Your Buddy and Your Bike
Just after my first marriage began, thoughts of riding a motorcycle entered my mind. I took a class. I got my license. I bought a used Kawasaki. I rode it home and parked it in an old wood garage outside of a two bedroom farm house we rented for $300/month. The farm house was just off a road in West Knoxville that had not yet been consumed by the half million dollar homes that would eventually be planted there. It was a dead end road and was perfect for gatherings of friends.
At one of these gatherings, one of these friends said, “Can I take your motorcycle to the end of the road and back?”
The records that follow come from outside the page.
Relaxed structures: Sn

In pure Sn, one Sn atom in 32 was replaced by Ca, Y or Rh. All runs used one cell of 32 atoms, in which the atoms and the lattice relaxed.

Sn (Fd-3m), relaxed in vdW-DF-cx (SIESTA):
{"group": "Fd-3m", "origin": 2, "cell": {"a": 6.598}, "sites": [["Sn", "8b", 0.125, 0.125, 0.625]]}

Ca substituting for Sn in Sn (Fd-3m), 1 in 32, relaxed in r2SCAN (our DFT code):
{"group": "I-43m", "cell": {"a": 13.221}, "sites": [["Ca", "2a", 0, 0, 0], ["Sn", "6b", 0, 0, 0.5], ["Sn", "8c", 0.1332, 0.1332, 0.1332], ["Sn", "24g", 0.002, 0.2525, 0.2525], ["Sn", "24g", 0.1229, 0.1229, 0.6265]]}

Ca substituting for Sn in Sn (Fd-3m), 1 in 32, relaxed in PBEsol (our DFT code):
{"group": "I-43m", "cell": {"a": 13.159}, "sites": [["Ca", "2a", 0, 0, 0], ["Sn", "6b", 0, 0, 0.5], ["Sn", "8c", 0.133, 0.133, 0.133], ["Sn", "24g", 0.0021, 0.2526, 0.2526], ["Sn", "24g", 0.1229, 0.1229, 0.6267]]}

Ca substituting for Sn in Sn (Fd-3m), 1 in 32, relaxed in SOGGA (VASP):
{"group": "I-43m", "cell": {"a": 13.104}, "sites": [["Ca", "2a", 0, 0, 0], ["Sn", "6b", 0, 0, 0.5], ["Sn", "8c", 0.1335, 0.1335, 0.1335], ["Sn", "24g", 0.0019, 0.2528, 0.2528], ["Sn", "24g", 0.1229, 0.1229, 0.6266]]}

Ca substituting for Sn in Sn (Fd-3m), 1 in 32, relaxed in r2SCAN+D3(BJ) (our DFT code):
{"group": "I-43m", "cell": {"a": 13.155}, "sites": [["Ca", "2a", 0, 0, 0], ["Sn", "6b", 0, 0, 0.5], ["Sn", "8c", 0.1331, 0.1331, 0.1331], ["Sn", "24g", 0.0019, 0.2525, 0.2525], ["Sn", "24g", 0.1229, 0.1229, 0.6265]]}

Ca substituting for Sn in Sn (Fd-3m), 1 in 32, relaxed in HSEsol (our DFT code):
{"group": "I-43m", "cell": {"a": 13.058}, "sites": [["Ca", "2a", 0, 0, 0], ["Sn", "6b", 0, 0, 0.5], ["Sn", "8c", 0.1337, 0.1337, 0.1337], ["Sn", "24g", 0.0017, 0.2526, 0.2526], ["Sn", "24g", 0.1229, 0.1229, 0.6264]]}

Ca substituting for Sn in Sn (Fd-3m), 1 in 32, relaxed in HSE06 (our DFT code):
{"group": "I-43m", "cell": {"a": 13.203}, "sites": [["Ca", "2a", 0, 0, 0], ["Sn", "6b", 0, 0, 0.5], ["Sn", "8c", 0.1336, 0.1336, 0.1336], ["Sn", "24g", 0.0019, 0.2526, 0.2526], ["Sn", "24g", 0.1229, 0.1229, 0.6265]]}

Ca substituting for Sn in Sn (Fd-3m), 1 in 32, relaxed in vdW-DF-cx (SIESTA):
{"group": "I-43m", "cell": {"a": 13.28}, "sites": [["Ca", "2a", 0, 0, 0], ["Sn", "6b", 0, 0, 0.5], ["Sn", "8c", 0.1322, 0.1322, 0.1322], ["Sn", "24g", 0.0025, 0.2527, 0.2527], ["Sn", "24g", 0.1228, 0.1228, 0.6269]]}

Y substituting for Sn in Sn (Fd-3m), 1 in 32, relaxed in r2SCAN (our DFT code):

My response was quick and I assured him that it would be fine with me, and it was. Down the road he rode as I listened to the motor’s pitch change with each shift of the gears. Before he returned, a silence fell on the road. We all came to the conclusion that he had stopped to talk to one of the neighbors and we went on with dinner. After a while, he came walking beside the motorcycle, with a worried and concerned look on his face. He crashed but was alright, though the motorcycle was not.
A few days later, I called another friend who had ridden for years. He came over and helped me fix my motorcycle. As we talked about what happened, he looked up at me and said, “Kevin, never let your buddy ride your bike.”
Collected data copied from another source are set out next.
Relaxed surfaces of Au5Ag3S4 (R-3m)

Miller indices refer to the conventional cell with roughly a = 13.6 Å, c = 9.2 Å. A slab's termination, or an adsorbate's site, needn't be the most stable one. Unless it was free, the lattice is the bulk crystal's, which may come from another functional.

A (10-11) slab (12 Ag, 20 Au and 16 S atoms), relaxed in r2SCAN with the first 18 atoms held:
48
Lattice="8.5843 0 0 -2.7646 8.1269 0 0 0 28.7028" pbc="T T F"
S 2.262 3.159 12.495
Au 3.069 0.978 12.598
Au -0.062 3.22 12.598
S 4.968 6.937 12.744
S 6.211 3.32 12.764
S 1.142 6.949 12.764
Ag 5.957 0.72 13.394
Ag -1.237 5.872 13.394
Au 0.145 0.203 14.351
Au 3.055 4.266 14.351
Ag 7.347 2.661 15.309
Ag 0.153 7.813 15.309
S 4.968 1.583 15.938
S -0.101 5.213 15.938
S 1.142 1.595 15.959
Au 6.173 5.312 16.105
Au 3.042 7.555 16.105
S 3.848 5.374 16.208
Ag 4.823 3.095 8.422
S 3.736 5.217 8.371
Ag 1.377 5.563 8.422
Au 5.078 7.091 8.584
Au 2.951 0.767 8.948
S 5.261 0.762 8.858
S 0.638 0.891 8.922
Au -0.225 3.041 8.948
S -0.973 5.226 8.858
Au 3.057 4.269 10.514
Au 5.819 1.996 10.832
Ag 5.844 5.086 10.821
Au 0.015 6.152 10.832
Ag 2.933 7.171 10.821
Au 0.071 0.099 11.054
Au 0.37 0.517 17.894
Ag 3.198 1.265 17.918
Au 6.027 2.498 17.854
Ag 0.168 3.436 17.918
Au 0.424 6.51 17.854
Au 2.96 4.133 17.978
S 6.919 3.358 19.896
Au 6.23 5.586 19.882
S 0.951 7.632 19.896
Au 3.282 7.697 19.882
S 2.236 3.123 20.032
S 5.594 7.812 19.982
Ag 4.659 2.234 20.307
Ag 0.614 5.13 20.307
Au 3.604 5.033 20.52

A (10-11) slab (24 Ag, 40 Au and 32 S atoms), relaxed in r2SCAN:
96
Lattice="9.9958 0 0 0 13.9587 0 0 0 28.7028" pbc="T T F"
Au 8.864 6.979 8.159
Ag 5.2 1.862 8.316
S 1.296 6.979 8.256
Ag 5.2 12.097 8.316
Ag 1.032 4.379 8.5
Ag 1.032 9.58 8.5
S 6.702 0 8.563
S 3.705 3.755 8.695
Au 3.568 6.979 8.738
S 3.705 10.203 8.695
S 0.97 0 8.822
S 8.67 3.373 8.811
S 8.67 10.586 8.811
Au 2.34 1.855 8.91
Au 2.34 12.104 8.91
Au 7.174 5.104 9.111
Au 7.174 8.854 9.111
S 5.819 6.979 9.362
Au 5.311 0 10.49
Au 0.402 6.979 10.488
Ag 7.483 1.827 10.586
Ag 7.483 12.131 10.586
Au 4.99 3.586 10.694
Au 4.99 10.373 10.694
Au 9.776 0 10.804
Au 9.851 3.458 10.862
Ag 2.6 5.177 10.938
Ag 2.6 8.782 10.938
Au 9.851 10.501 10.862
Au 4.81 6.979 11.475
S 3.937 0 12.358
Au 2.611 1.924 12.451
Au 7.678 5.109 12.503
S 9.081 6.979 12.452
Au 7.678 8.85 12.503
Au 2.611 12.035 12.451
S 6.277 3.261 12.65
S 6.277 10.697 12.65
S 8.38 0 12.686
S 1.271 3.803 12.705
S 1.271 10.156 12.705
S 3.341 6.979 13.261
Ag 8.882 2.508 13.461
Ag 4.07 4.414 13.495
Ag 4.07 9.544 13.495
Ag 8.882 11.45 13.461
Au 0.273 0 14.052
Au 5.187 0 14.298
Au 0.31 6.979 14.404
Au 5.224 6.979 14.651
Ag 1.427 2.565 15.208
Ag 6.61 4.471 15.242
Ag 6.61 9.488 15.242
Ag 1.427 11.394 15.208
S 2.156 0 15.442
S 4.225 3.177 15.998
S 7.113 6.979 16.016
S 4.225 10.782 15.998
S 9.215 3.718 16.053
S 9.215 10.241 16.053
Au 7.814 1.87 16.2
Au 7.814 12.088 16.2
S 6.411 0 16.25
Au 2.886 5.055 16.252
S 1.56 6.979 16.345
Au 2.886 8.903 16.252
Au 0.687 0 17.228
Ag 2.897 1.803 17.764
Au 5.642 3.521 17.841
Au 5.642 10.437 17.841
Ag 2.897 12.156 17.764
Au 5.717 6.979 17.899
Au 0.507 3.393 18.009
Au 0.507 10.565 18.009
Ag 8.009 5.152 18.117
Ag 8.009 8.807 18.117
Au 5.095 0 18.215
Au 0.186 6.979 18.213
S 9.674 0 19.341
Au 8.318 1.875 19.592
Au 8.318 12.084 19.592
Au 3.157 5.124 19.793
Au 3.157 8.834 19.793
S 6.823 3.606 19.892
S 4.527 6.979 19.88
S 6.823 10.352 19.892
Au 1.929 0 19.965
S 1.792 3.224 20.007
S 1.792 10.735 20.007
S 8.791 6.979 20.14
Ag 4.465 2.601 20.203
Ag 4.465 11.358 20.203
S 4.2 0 20.447
Ag 0.297 5.118 20.387
Ag 0.297 8.841 20.387
Au 6.628 0 20.543

A (10-11) slab (12 Ag, 20 Au and 16 S atoms), relaxed in r2SCAN with the first 18 atoms held:
48
Lattice="8.5843 0 0 -2.7646 8.1269 0 0 0 27.7451" pbc="T T F"
S 2.262 3.159 12.495
Au 3.069 0.978 12.598
Au -0.062 3.22 12.598
S 4.968 6.937 12.744
S 6.211 3.32 12.764
S 1.142 6.949 12.764
Ag 5.957 0.72 13.394
Ag -1.237 5.872 13.394
Au 0.145 0.203 14.351
Au 3.055 4.266 14.351
Ag 7.347 2.661 15.309
Ag 0.153 7.813 15.309
S 4.968 1.583 15.938
S -0.101 5.213 15.938
S 1.142 1.595 15.959
Au 6.173 5.312 16.105
Au 3.042 7.555 16.105
S 3.848 5.374 16.208
Au 2.387 3.333 8.008
Ag 5.323 3.265 8.402
Ag 1.377 6.091 8.402
S 3.786 5.288 8.477
Au 5.135 7.17 8.452
Au 2.991 0.772 8.807
S 5.302 0.786 8.805
Au -0.232 3.08 8.807
S -0.963 5.273 8.805
S 0.651 0.909 8.896
Au 3.105 4.336 10.622
Au 5.768 1.994 10.848
Au 0.03 6.103 10.848
Ag 5.886 5.119 10.869
Ag 2.95 7.22 10.869
Au 0.062 0.086 11.034
Au 0.325 0.454 17.818
Au 6.098 2.246 17.928
Au 0.162 6.496 17.928
Ag 3.254 1.277 18.013
Ag 0.161 3.492 18.013
Au 2.999 4.188 18.037
Au 6.212 5.379 19.639
Au 3.092 7.613 19.639
S 5.397 7.537 19.725
S 2.156 3.01 19.915
S 6.961 3.185 19.923
S 0.774 7.616 19.923
Ag 4.544 3.091 20.218
Ag 1.463 5.298 20.218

Immediately after that wisdom was shared, he sat on the seat of my motorcycle, started the engine, pointed to his motorcycle as if to tell me to hop onto it, and we rode to the mountains. When we traded rides in the mountains to go our separate ways, he never said a word about his previous statement. He just smiled and we rode back to Knoxville. There was his admonition, then there was his trust.
So it is with God. No matter how many times I have crashed, no matter how many times I have violated this or that law of the universe, no matter what destruction or damage I have left in my wake, God comes to where I am, helps repair the things that are in disarray, and gives me, of all things, trust. He trusts humanity, and you and I in particular, with not only executing His plan, but with creating His will. If this seems blasphemous, consider why we pray or petition God to do anything on behalf of others or ourselves. And as far as letting your buddy ride your bike? Let your buddy find his own ride. It is for you to live the life you have. But if at some point, you counted on someone to make you happy, on some material thing to give you joy, or on some job to give you meaning, God will get you back on the road.